The preemptive effect of the Convention on local law extends no further than the Convention's own substantive scope. In this regard, it is clear from the text of the Convention it applies only to a “carrier.” Warsaw Convention, art. 17. In addition, the Convention applies only to injuries occurring either on board an aircraft or “in the course of any operations of embarking or disembarking.” Warsaw Convention, art. 17. These requirements constitute the initial inquiries we must make to determine whether the Convention is applicable to the claims being made and those we must consider here….

The Warsaw Convention also does not define or elucidate upon the phrase “operations of embarking or disembarking.” See Warsaw Convention, art. 17. However, it is clear the term does not automatically exclude events transpiring, as is the case here, within an airline terminal building.
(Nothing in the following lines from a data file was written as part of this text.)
"Er", "Er", "Er", "As", "As", "As", "Er", "Er", "Er"], "cartesian_positions_angstrom": [[-2.677, -0.118, -14.297], [-1.438, 3.538, -14.293], [-5.162, 2.8, -14.075], [-4.428, -1.405, -12.523], [-2.873, 1.99, -12.491], [-1.932, 5.631, -12.485], [-2.511, 0.008, -10.564], [-5.044, 0.019, -10.557], [-1.248, 2.181, -10.553], [-2.531, 4.349, -10.529], [-3.761, -2.186, -10.466], [-5.03, -4.345, -10.455], [-3.792, 2.186, -10.41], [-3.78, 0.728, -10.078], [-2.518, -1.451, -10.064], [-5.036, -1.449, -10.066], [-1.26, 5.086, -10.068], [-1.254, 0.734, -10.066], [-2.516, 2.913, -10.066], [-5.039, 2.913, -10.089], [-2.511, -1.442, -8.473], [-3.776, 0.73, -8.467], [-5.032, -1.439, -8.474], [-1.264, 5.091, -8.473], [-1.262, 0.731, -8.468], [-2.513, 2.905, -8.462], [-5.038, 2.916, -8.446], [-3.77, -0.72, -7.976], [-1.258, -0.722, -7.969], [-2.517, 1.452, -7.97], [-1.259, 3.638, -7.982], [-5.04, 1.458, -7.981], [-5.04, -2.896, -7.978], [-3.772, 3.642, -7.98], [-3.773, -0.72, -6.423], [-2.518, 1.454, -6.416], [-1.256, -0.72, -6.418], [-1.252, 3.639, -6.425], [-5.032, 1.459, -6.423], [-5.037, -2.898, -6.422], [-3.775, 3.638, -6.424], [0.003, 0.007, -5.918], [-3.775, -2.175, -5.92], [-2.515, 0.002, -5.904], [-1.261, 2.186, -5.913], [-3.774, 2.185, -5.914], [-5.03, 0.006, -5.913], [-2.514, 4.364, -5.919], [-5.035, -4.361, -4.372], [-3.776, -2.182, -4.374], [-1.256, 2.183, -4.368], [-2.516, -0.001, -4.36], [-3.777, 2.183, -4.369], [-2.516, 4.359, -4.374], [-5.035, 0.002, -4.367], [-5.031, -1.453, -3.855], [-1.26, 5.087, -3.854], [-3.776, 0.729, -3.855], [-5.036, 2.907, -3.855], [-1.256, 0.728, -3.854], [-2.517, 2.907, -3.854], [-2.516, -1.459, -3.856], [-5.036, -1.454, -2.313], [-1.259, 5.088, -2.313], [-3.777, 0.727, -2.313], [-5.036, 2.907, -2.313], [-1.259, 0.727, -2.313], [-2.518, 2.907, -2.313], [-2.518, -1.454, -2.313], [-3.777, -0.727, -1.799], [-5.036, 1.454, -1.799], [-2.518, 1.454, -1.799], [-3.777, 3.634, -1.799], [-5.036, -2.907, -1.799], [-1.259, 3.634, -1.799], [-1.259, -0.727, -1.799], [-3.777, -0.727, -0.257], [-5.036, 1.454, -0.257], [-2.518, 1.454, -0.257], [-3.777, 3.634, -0.257], [-5.036, -2.907, -0.257], [-1.259, 3.634, -0.257], [-1.259, -0.727, -0.257], [-2.518, 0.0, 0.257], [-3.777, 2.18, 0.257], [-1.259, 2.18, 0.257], [-2.518, 4.361, 0.257], [-3.777, -2.18, 0.257], [-5.036, 0.0, 0.257], [-1.259, 6.541, 0.257], [-2.518, 0.0, 1.799], [-3.777, 2.18, 1.799], [-1.259, 2.18, 1.799], [-2.518, 4.361, 1.799], [-3.777, -2.18, 1.799], [-5.036, 0.0, 1.799], [-1.259, 6.541, 1.799], [-1.259, 0.727, 2.313], [-2.518, 2.907, 2.313], [-5.036, -1.454, 2.313], [-1.259, 5.088, 2.313], [-2.518, -1.454, 2.313], [-3.777, 0.727, 2.313], [-5.036, 2.907, 2.313], [-1.261, 0.725, 3.856], [-2.518, 2.903, 3.856], [-5.041, -1.455, 3.855], [-1.256, 5.091, 3.856], [-2.518, -1.456, 3.857], [-3.78, 0.726, 3.858], [-5.036, 2.914, 3.855], [-1.259, -0.729, 4.366], [-3.773, 3.632, 4.366], [-3.78, -0.73, 4.36], [-5.041, -2.909, 4.364], [-2.519, 1.45, 4.366], [-1.262, 3.636, 4.366], [-5.034, 1.46, 4.367], [-1.254, -0.729, 5.922], [-3.778, -0.732, 5.916], [-3.777, 3.637, 5.921], [-1.257, 3.639, 5.924], [-2.516, 1.453, 5.925], [-5.036, -2.908, 5.916], [-5.032, 1.457, 5.923], [-2.517, -0.004, 6.394], [-5.035, 0.003, 6.405], [-6.29, 2.18, 6.414], [-3.776, 2.187, 6.412], [-3.781, -2.188, 6.418], [-2.516, 4.356, 6.43], [-1.256, 2.185, 6.414], [-2.513, -0.001, 8.028], [-0.002, -0.004, 8.012], [-5.036, 0.0, 8.017], [-3.771, -2.18, 8.009], [-3.771, 2.187, 8.028], [-1.256, 2.184, 8.017], [-2.512, 4.359, 8.018], [-3.76, 0.726, 8.335], [-2.533, -1.444, 8.445], [-1.262, 0.715, 8.41], [-5.02, -1.439, 8.455], [-1.258, 5.096, 8.513], [-2.507, 2.892, 8.512], [-5.044, 2.9, 8.5], [-0.43, 1.629, 10.413], [-2.939, 4.396, 10.485], [-4.51, 0.966, 10.461], [-2.227, 0.156, 12.064], [-0.894, 3.75, 12.244], [-4.696, 3.07, 12.247], [-3.834, -1.3, 13.938], [-1.365, 5.959, 13.908], [-2.598, 2.301, 13.921], [-3.01, 4.494, 15.649], [-4.285, 0.869, 15.65], [-0.496, 1.59, 15.643], [-0.917, 3.769, 17.375], [-2.178, 0.137, 17.378], [-4.697, 3.042, 17.376], [-3.861, -1.323, 19.107], [-1.33, 5.944, 19.102], [-2.604, 2.322, 19.102], [-3.018, 4.519, 20.828], [-4.246, 0.851, 20.834], [-0.523, 1.571, 20.815]]}}], "notes_on_the_results": {"notes": ["the search could add or remove atoms at the chemical potentials given, as if from a reservoir, and the interface energy includes what that gained; had the two crystals been their only source, with pure elements left over, the same cells would give 4.41 J/m², or less if those elements reacted in turn"]}, "run_times": ["structure search with the learned potential PET-MAD, 2 runs (153 to 167 atoms): 1,012 to 1,166 s each on 16 vCPUs (AMD EPYC).", "r²SCAN relaxation in our DFT code, 2 runs (153 to 167 atoms): 134 to 181 s each on 16 vCPUs (AMD EPYC).", "r²SCAN single point in our DFT code (153 atoms): 380 s on 16 vCPUs (AMD EPYC).", "r²SCAN single point in our DFT code (167 atoms): 158 s on 16 vCPUs (AMD EPYC)."]}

9.8225, 14.1432], [9.3348, 13.1076, 9.6085], [6.5705, 15.585, 9.6093], [7.2997, 5.9997, 11.1354], [10.0602, 16.3132, 11.1332], [9.3256, 13.1174, 12.7366], [6.5772, 15.5695, 12.7429], [7.2494, 6.149, 14.1595], [10.0168, 16.1628, 14.128], [2.7932, 4.4844, 9.5966], [0.0207, 5.087, 9.5936], [2.7508, 1.9147, 11.1105], [11.0652, 7.6654, 11.1088], [2.8007, 4.5344, 12.7608], [0.0228, 5.0767, 12.7474], [2.6948, 1.882, 14.0625], [11.0139, 7.6914, 14.0217], [2.7914, 10.8607, 9.5941], [0.0185, 11.4666, 9.583], [2.7628, 8.2834, 11.1402], [11.0666, 14.0313, 11.11], [2.7478, 10.8789, 12.6961], [-0.0047, 11.4172, 12.7675], [2.6581, 8.2854, 14.113], [10.9922, 14.0463, 14.0803], [8.3374, 10.8563, 9.5838], [5.5653, 11.4567, 9.601], [8.2908, 8.281, 11.1161], [5.5315, 7.666, 11.0989], [8.324, 10.8836, 12.8128], [5.5546, 11.464, 12.7691], [8.3039, 8.2657, 14.041], [6.1091, 9.3106, 14.9343], [8.3381, 17.2302, 9.5806], [5.5673, 5.0886, 9.5884], [8.2941, 14.6584, 11.1242], [5.5237, 14.0299, 11.1225], [8.314, 17.2547, 12.7812], [5.5563, 5.0577, 12.6512], [8.2231, 14.618, 14.1085], [5.4524, 14.0894, 14.1044], [5.2281, 6.918, 14.7673]]}}}}, "for reference, copper's adatom on (111), calculated alike": {"migration barrier, eV": {"r²SCAN": 0.05, "PBEsol": 0.05, "RPBE": 0.05}, "activation energy, with its formation, eV": {"r²SCAN": 0.94, "PBEsol": 0.99, "RPBE": 0.75}}, "doubts": ["Some of these results are doubtful; see the notes after them."], "notes_on_the_results": {"doubts": ["The potential's search left paths untried or unsettled that might be lower across [100]."]}, "run_times": ["r²SCAN relaxation of the crystal, and its stresses in each functional, in the DFT code (8 atoms): 112 s on 16 vCPUs (AMD EPYC).", "r²SCAN relaxation of the clean face in the DFT code (24 atoms): 17 s on 16 vCPUs (AMD EPYC).", "r²SCAN relaxation, 4 runs (96 to 97 atoms): 9 to 10 s each on one H100.", "r²SCAN single point, with a search for lower electronic states, in the DFT code, 6 runs (96 to 97 atoms): 25 to 33 s each on one H100.", "PBEsol single point, with a search for lower electronic states, in the DFT code, 6 runs (96 to 97 atoms): 15 to 28 s each on one H100.", "RPBE single point, with a search for lower electronic states, in the DFT code, 6 runs (96 to 97 atoms): 15 to 27 s each on one H100.", "r²SCAN vibrations in the DFT code (96 atoms): 72 s on one H100.", "search for forms and paths on a learned potential (97 atoms): 2,273 s on 16 vCPUs (AMD EPYC).", "r²SCAN single points on proposed structures in the DFT code, 4 runs (97 atoms): 127 to 518 s each on 16 vCPUs (Intel Xeon).", "r²SCAN climbing-image elastic band in the DFT code, 4 runs (97 atoms): 21 to 31 s each on one H100.", "r²SCAN vibrations, for some of the atoms, in the DFT code, 15 runs (97 atoms): 98 to 111 s each on one H100.", "search for forms and paths on a learned potential (97 atoms): 2,582 s on 32 vCPUs (AMD EPYC).", "r²SCAN single points on proposed structures in the DFT code (97 atoms): 23 s on one H100."]}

0.5, 0.1199], ["N", 0.0, 0.8333, 0.1199], ["N", 1.0, 0.3333, 0.1199], ["Ga", 0.1667, 0.6667, 0.1601], ["Ga", 0.3333, 1.0, 0.1601], ["Ga", 0.1667, 0.1667, 0.1601], ["Ga", 0.3333, 0.5, 0.1601], ["Ga", 0.5, 0.8333, 0.1601], ["Ga", 0.5, 0.3333, 0.1601], ["Ga", 0.6667, 0.6667, 0.1601], ["Ga", 0.8333, 1.0, 0.1601], ["Ga", 0.6667, 0.1667, 0.1601], ["Ga", 0.8333, 0.5, 0.1601], ["Ga", 0.0, 0.8333, 0.1601], ["Ga", 1.0, 0.3333, 0.1601], ["N", 0.0, 0.5, 0.1732], ["N", 0.1667, 0.8333, 0.1732], ["N", 0.0, 0.0, 0.1732], ["N", 0.1667, 0.3333, 0.1732], ["N", 0.3333, 0.6667, 0.1732], ["N", 0.3333, 0.1667, 0.1732], ["N", 0.5, 0.5, 0.1732], ["N", 0.6667, 0.8333, 0.1732], ["N", 0.5, 0.0, 0.1732], ["N", 0.6667, 0.3333, 0.1732], ["N", 0.8333, 0.6667, 0.1732], ["N", 0.8333, 0.1667, 0.1732], ["Ga", 0.0, 0.5, 0.2134], ["Ga", 0.1667, 0.8333, 0.2134], ["Ga", 0.0, 0.0, 0.2134], ["Ga", 0.1667, 0.3333, 0.2134], ["Ga", 0.3333, 0.6667, 0.2134], ["Ga", 0.3333, 0.1667, 0.2134], ["Ga", 0.5, 0.5, 0.2134], ["Ga", 0.6667, 0.8333, 0.2134], ["Ga", 0.5, 0.0, 0.2134], ["Ga", 0.6667, 0.3333, 0.2134], ["Ga", 0.8333, 0.6667, 0.2134], ["Ga", 0.8333, 0.1667, 0.2134], ["N", 0.1667, 0.6667, 0.2266], ["N", 0.3333, 1.0, 0.2266], ["N", 0.1667, 0.1667, 0.2266], ["N", 0.3333, 0.5, 0.2266], ["N", 0.5, 0.8333, 0.2266], ["N", 0.5, 0.3333, 0.2266], ["N", 0.6667, 0.6667, 0.2266], ["N", 0.8333, 1.0, 0.2266], ["N", 0.6667, 0.1667, 0.2266], ["N", 0.8333, 0.5, 0.2266], ["N", 0.0, 0.8333, 0.2266], ["N", 1.0, 0.3333, 0.2266], ["H", 0.3333, 1.0, 0.2475], ["H",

Rather than impose location-based or other rigid criteria to delimit these periods of liability under the Warsaw Convention, courts employ a three-prong test or guide to determine whether a passenger is entitled to seek the benefits of the Convention by considering: (1) the passenger's activity at the time of the accident; (2) the passenger's whereabouts at the time of the accident; and (3) the amount of control being exercised by the carrier at the time of the injury. In addition, when considering these factors, these same courts have made clear that no single factor is dispositive. Instead, “the three factors form a ‘single, unitary [analytical] base.'"

That three-part test poses difficult questions as to when the application of the treaty ends and state law begins. Depending on what the passenger is doing, where they are doing it, and whether they are “controlled” by the carrier, the Warsaw Convention applies. The key idea is that there is a point in every flight of every passenger that he or she ceases to “disembark” from flight. At that exact moment state tort law applies. But before that moment, the Warsaw Convention applies and preempts contrary state law. So where should that line be? At the airplane door, the terminal gate, the baggage carousel, or perhaps the airport parking lot?

Incidentally, the court in Bowe makes no mention of Medellin and whether the Warsaw Convention should still be interpreted as a self-executing treaty in light of Medellin. Supreme Court precedent indicates that the Warsaw Convention is self-executing, but the preemption analysis in the Supreme Court’s decision in El Al Israel v. Tseng offers a useful comparison to the self-executing analysis in Medellin. In El Al Israel, the Court ruled that a “home-centered preemption analysis … should not be applied, mechanically, in construing our international obligations” and that the “text, drafting history, and underlying purpose of the Convention” should be examined to determine whether a treaty preempts state law. The Court also looked extensively to the interpretations given to the treaty in the “opinions of sister signatories.” Medellin, by contrast, focused primarily on text and the interpretion of the United States, which it said is entitled to great weight. As we try to make sense of Medellin, it would be useful to analyze why the Court ruled that the Warsaw Convention is self-executing in El Al Israel, but that in Medellin it ruled that Article 94 of the U.N. Charter is not.